By now you've likely seen Team USA's 2016 Olympics parade costumes designed by Ralph Lauren, and if you haven't, where have you been?! Each year, the garb of participants in the Olympic Games are a hot topic, but you may be wondering when did the Olympics start using costumes? Think of it what you will, but considering that costumes have always been used in the Olympics during my lifetime, I presumed that the parade outfits were as much a part of the Olympics as the actual sporting events. Turns out I was wrong.
In a paper for The Journal of Intercultural Communication Studies entitled "The Origins of the Olympic Games’ Opening and Closing Ceremonies: Artistic Creativity and Communication" Wichian Lattipongpun, PhD. discussed the history of the Olympic Games' Opening and Closing Ceremonies' traditions. Lattipongpun explained that in the ancient Games, athletes competed in the nude. However, if we fast forward to the modern Olympic Games, things were decidedly different.
The first modern Olympic Games took place in Athens in 1896. According to the Olympics website, news coverage from the first modern Olympics stated, "Men in traditional Greek attire mingled with Europeans in suits." Uniforms of a sort can be seen throughout the photography of this event, with participants such as the Athens 1896 Princeton University team wearing what appears to be all white attire, with sashes sweeping diagonally downwards from one shoulder.
During the 1900 Olympics held in Paris, the French rugby team wore their kit, as did other Olympic athletes taking part in team sports. Although athletes taking part in solo sports wore appropriate sportswear of the time period, looking back through the photo archives of the 1900 Olympic Games, there doesn't appear to be a continuous uniform worn by individual countries.

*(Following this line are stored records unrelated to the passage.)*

A fitted model's guesses (not simulated directly).

ML-r²SCAN predicts that a-InBaWSiOx (In:Ba:W:Si = 50:21:18:11) (remark: a learned potential made the glass) has a static dielectric constant of 14.
ML-r²SCAN gives amorphous Zn35Ge31Ni21As13 oxide (remark: a learned potential made the glass) a static dielectric constant of 10.
ML-r²SCAN gives a-Hf-Sc-O-N (cation ratio Hf:Sc = 77:23, N/(N+O) = 0.5) (remark: a learned potential made the glass) a static dielectric constant of 25.
ML-r²SCAN predicts that a-ZnGaAlOx (Zn:Ga:Al = 46:35:19) (remark: a learned potential made the glass) has a static dielectric constant of 11.
ML-r²SCAN gives a-BaZrYOx (Ba:Zr:Y = 70:20:10) (remark: a learned potential made the glass) a static dielectric constant of 18.
ML-r²SCAN predicts that a-Hf–Te–S (22 at.% Hf, 18 at.% Te and 60 at.% S) (remark: a learned potential made the glass) has a static dielectric constant of 17.
ML-r²SCAN gives amorphous P20Si7Se73 (remark: a learned potential made the glass) a static dielectric constant of 9.
ML-r²SCAN gives a-Si-Y-Al-O-N (cation ratio Si:Y:Al = 89:6:5, N/(N+O) = 0.16) (remark: a learned potential made the glass) a static dielectric constant of 5.3.
ML-r²SCAN gives amorphous As12Ge16B72 (remark: a learned potential made the glass) a static dielectric constant of 15.
ML-r²SCAN gives a-AlSiLaTeOx (Al:Si:La:Te = 32:29:24:15) (remark: a learned potential made the glass) a static dielectric constant of 12.
ML-r²SCAN predicts that amorphous aluminum lanthanum oxide (Al0.89La0.11O1.5) (remark: a learned potential made the glass) has a static dielectric constant of 10.
ML-r²SCAN gives a-Ge–Te–Se (27 at.% Ge, 38 at.% Te and 35 at.% Se) (remark: a learned potential made the glass) a static dielectric constant of 15.
ML-r²SCAN gives a-Ag–Ge–Se–S (23 at.% Ag, 11 at.% Ge, 47 at.% Se and 19 at.% S) (remark: a learned potential made the glass) a static dielectric constant of 16.
ML-r²SCAN predicts that amorphous tin gallium indium oxide (Sn0.39Ga0.35In0.26O1.695) (remark: a learned potential made the glass) has a static dielectric constant of 14.
ML-r²SCAN gives amorphous Ti82Ni18 oxide (remark: a learned potential made the glass) a static dielectric constant of 29.
ML-r²SCAN predicts that a-GeAs (atomic ratio Ge:As = 80:20) (remark: a learned potential made the glass) has a static dielectric constant of 23.
ML-r²SCAN predicts that a-Ta–B–H (34 at.% Ta, 35 at.% B and 31 at.% H, mass density 2.004 g cm⁻³) (remark: a learned potential made the glass) has a static dielectric constant of 16.
ML-r²SCAN predicts that a-Si-Ti-Al-O-N (cation ratio Si:Ti:Al = 88:9:3, N/(N+O) = 0.19) (remark: a learned potential made the glass) has a static dielectric constant of 5.5.
ML-r²SCAN predicts that a-Si-Ca-O-N (cation ratio Si:Ca = 93:7, N/(N+O) = 0.28) (remark: a learned potential made the glass) has a static dielectric constant of 5.7.
ML-r²SCAN predicts that a-Hf-Al-O-N (cation ratio Hf:Al = 84:16, N/(N+O) = 0.53) (remark: a learned potential made the glass) has a static dielectric constant of 23.
ML-r²SCAN predicts that a-HfNbOx (Hf:Nb = 85:15) (remark: a learned potential made the glass) has a static dielectric constant of 20.
ML-r²SCAN gives a-SnZnSiInOx (Sn:Zn:Si:In = 64:21:9:6) (remark: a learned potential made the glass) a static dielectric constant of 14.
ML-r²SCAN gives a-GaAlZnOx (Ga:Al:Zn = 50:41:9) (remark: a learned potential made the glass) a static dielectric constant of 10.
ML-r²SCAN predicts that amorphous aluminum boron scandium oxide (B/(Al+B+Sc) = 0.31, Sc/(Al+B+Sc) = 0.04) (remark: a learned potential made the glass) has a static dielectric constant of 7.3.
ML-r²SCAN predicts that amorphous Ge56As16Se26Te2 (remark: a learned potential made the glass) has a static dielectric constant of 22.
ML-r²SCAN predicts that amorphous Si90Sb10 oxide (remark: a learned potential made the glass) has a static dielectric constant of 4.3.
ML-r²SCAN predicts that a-TeYHfZrOx (Te:Y:Hf:Zr = 50:29:13:8) (remark: a learned potential made the glass) has a static dielectric constant of 17.
ML-r²SCAN gives a-Hf-Lu-O-N (cation ratio Hf:Lu = 84:16, N/(N+O) = 0.15) (remark: a learned potential made the glass) a static dielectric constant of 20.
ML-r²SCAN gives amorphous Zn45Sn36Al19 oxide (remark: a learned potential made the glass) a static dielectric constant of 13.
ML-r²SCAN predicts that a-TeBOx (Te:B = 63:37) (remark: a learned potential made the glass) has a static dielectric constant of 16.
ML-r²SCAN predicts that a-Sn–Sb–Te (11 at.% Sn, 28 at.% Sb and 61 at.% Te) (remark: a learned potential made the glass) has a static dielectric constant of 42.
ML-r²SCAN predicts that a-Y-Si-Hf-Zr-O-N (cation ratio Y:Si:Hf:Zr = 45:24:21:10, N/(N+O) = 0.49) (remark: a learned potential made the glass) has a static dielectric constant of 19.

The same seems true of the 1904 Olympic Games at St. Louis.
Lattipongpun wrote an entire section in his paper about the Fourth Olympic Congress in Paris in 1906, and the artistic vision of the Olympic Games’ Opening and Closing Ceremonies. Lattipongpun discussed the minutes of a meeting held on May 23, 1906, "According to the minutes, the meeting attempted to carry out ideas to organize a celebration where sports and art could be combined. A celebration was recommended to be created alongside the sport competitions in which they could be associated with street celebrations, parades, music, and choirs." Lattipongpun later continued, "Parades, costumes, choirs, music, choreography, and decorations were to be used to enrich the ceremonies."
Delving into the archives, it appears that this artistic vision was put into place fairly quickly – a snap of the 1908 London Olympics shows costumed competitors marching past the Royal Box at the opening ceremony. In the same Games, Australasia are pictured in their Olympic uniforms with their sign, for the spectators to clearly see what team they belong to. In addition to this, U.S. athletes wore suits during the Opening Ceremony of the 1908 London Olympics; although this can't technically be classed as an Olympic Costume as we know them today, there's no denying the athletes looked uniform.
Looking through the images taken during the 1912 Stockholm Olympics and beyond into more contemporary territory, it appears in terms of Olympic Costumes, the rest is history. So whether you love them or hate them, you now know how the history of using costumes in the Olympics has unravelled over the years.